Mesilla Valley MPO staff presented proposed updates to the region’s long-range Metropolitan Transportation Plan (MTP 02/1950), describing changes to project listings, cost projections and supporting maps ahead of governing-board adoption.
Dominic Loya, MPO staff, said the plan extends the MPO’s prior plan through 1950 (titled Metro Metropolitan Transportation Plan 02/1950) and reflects shifts in project timing and feasibility. "A study was done for the Las Cruces Innovation Industrial Park, and the recommendation was not to advance a rail line due to cost and the lack of infrastructure," Loya said, explaining why the rail project was removed from the draft plan.

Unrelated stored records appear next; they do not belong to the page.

DFT results

| Crystal | Space group | Case | Method | Remark | Result | measured |
|---|---|---|---|---|---|---|
| PtSiS | Pbca | - | r²SCAN+rVV10 | - | incompressibility 152 GPa | - |
| MoB2O6 (20-1) surface | C2 | - | r2SCAN meta-GGA | - | surface energy 0.4 J m⁻² | - |
| NdCu2BS4 (01-13) surface | P3121 | - | r2SCAN meta-GGA | perhaps lowered by a distortion | surface energy 0.7 J m⁻² | - |
| Cr3Al2Ge4 (311) surface | Fdd2 | - | r2SCAN meta-GGA | - | surface energy 1.0 J m⁻² | - |
| SrRh3B2 | P6/mmm | - | r2SCAN meta-GGA | - | incompressibility 197 GPa | - |
| Lu2Al3C3N | P63/mmc | temperature: 900, bands: hse06, carriers: electrons, doping: 19 | strained cells' levels (r²SCAN, without spin-orbit coupling) | - | conduction-band deformation potential 4.6 eV | - |
| Be2Si5H10 | P-1 | - | r²SCAN with independent particles and HSE06's gap, at 589 nm | - | Δn at 589 nm (for hν < direct E_g) 0.485; n at 589 nm (for ħω < direct E_g) 2.00 | - |
| VOF3 | P-421m | - | r2SCAN meta-GGA | - | volumetric mass density 3.12 g cm⁻³; energy above the lowest-energy combination of other phases 10 meV atom⁻¹; crystal binding energy relative to isolated atoms 4.89 eV per atom | VOF3 (phase not stated): density = 2.459 g/cm³ (293 K, pycnometry) |
| BaAg3AuCd | P-6m2 | - | r2SCAN meta-GGA | - | magnetization M 0.0 Bohr magnetons per atom | - |
| Fe5O8 | P4332 | - | r²SCAN+U | - | volumetric mass density 4.67 g cm⁻³; energy above the lowest-energy combination of other phases 75 meV atom⁻¹; D(E_F) 0.31 per eV per atom | - |
| FeCo2Ni | P4/mmm | - | r2SCAN meta-GGA | - | magnetization M 1.8 Bohr magnetons per atom | - |
| Pa3Tc2PdSn3 | P-62m | - | r2SCAN meta-GGA | - | incompressibility 141 GPa | - |
| Cs5GeSbAs2 | Pnma | - | HSE06 hybrid DFT | - | magnetization M 0.0 Bohr magnetons per atom | - |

Staff also adjusted future maintenance-cost projections because of material-cost volatility and supply-chain impacts since 2020; Loya said projects already obligated in the TIP remain listed with current funding but that other project cost estimates are starting points only. The Active Mobility Plan maps were updated to reflect current conditions and proposed future active-transportation corridors; the functional classification map showed a few downgrades from collector to local streets but no changes to minor or principal arterial designations.
MPO planner Ms. Fruvigy explained a data problem staff found in the federal crash database that affected vehicle-miles-traveled and crash-rate calculations. "They actually duplicated a column, so it pushed everything down one column," Ms. Fruvigy said. She and staff worked with the federal database maintainers to correct the error, which restores confidence in the fatality and serious-injury rate calculations the agency uses for safety-performance targets.
Loya outlined regionally significant projects that remain in the plan, including the Angle (Arrowhead/Angle) interchange, University Avenue multimodal improvements, a US 70 median, I-10 rehabilitation and bridge replacements. He said the University Avenue multimodal project has launched and is expected to finish within about 18 months; other projects remain staged across the plan’s 25-year horizon.
Staff said they have held two public meetings and expect at least one more near the Village of Doña Ana within two weeks; maps are available in the meeting packet and written comments will be accepted before the MPO governing board considers adoption in June.
Why it matters: the MTP sets the region’s project priorities and maintains federal funding eligibility; corrections to federal data and updates to projected costs influence how the MPO assesses safety performance and sets priorities for constrained funding.
Staff asked members and the public to review the maps and provide comments before the plan returns to TAC for recommendation to the governing board.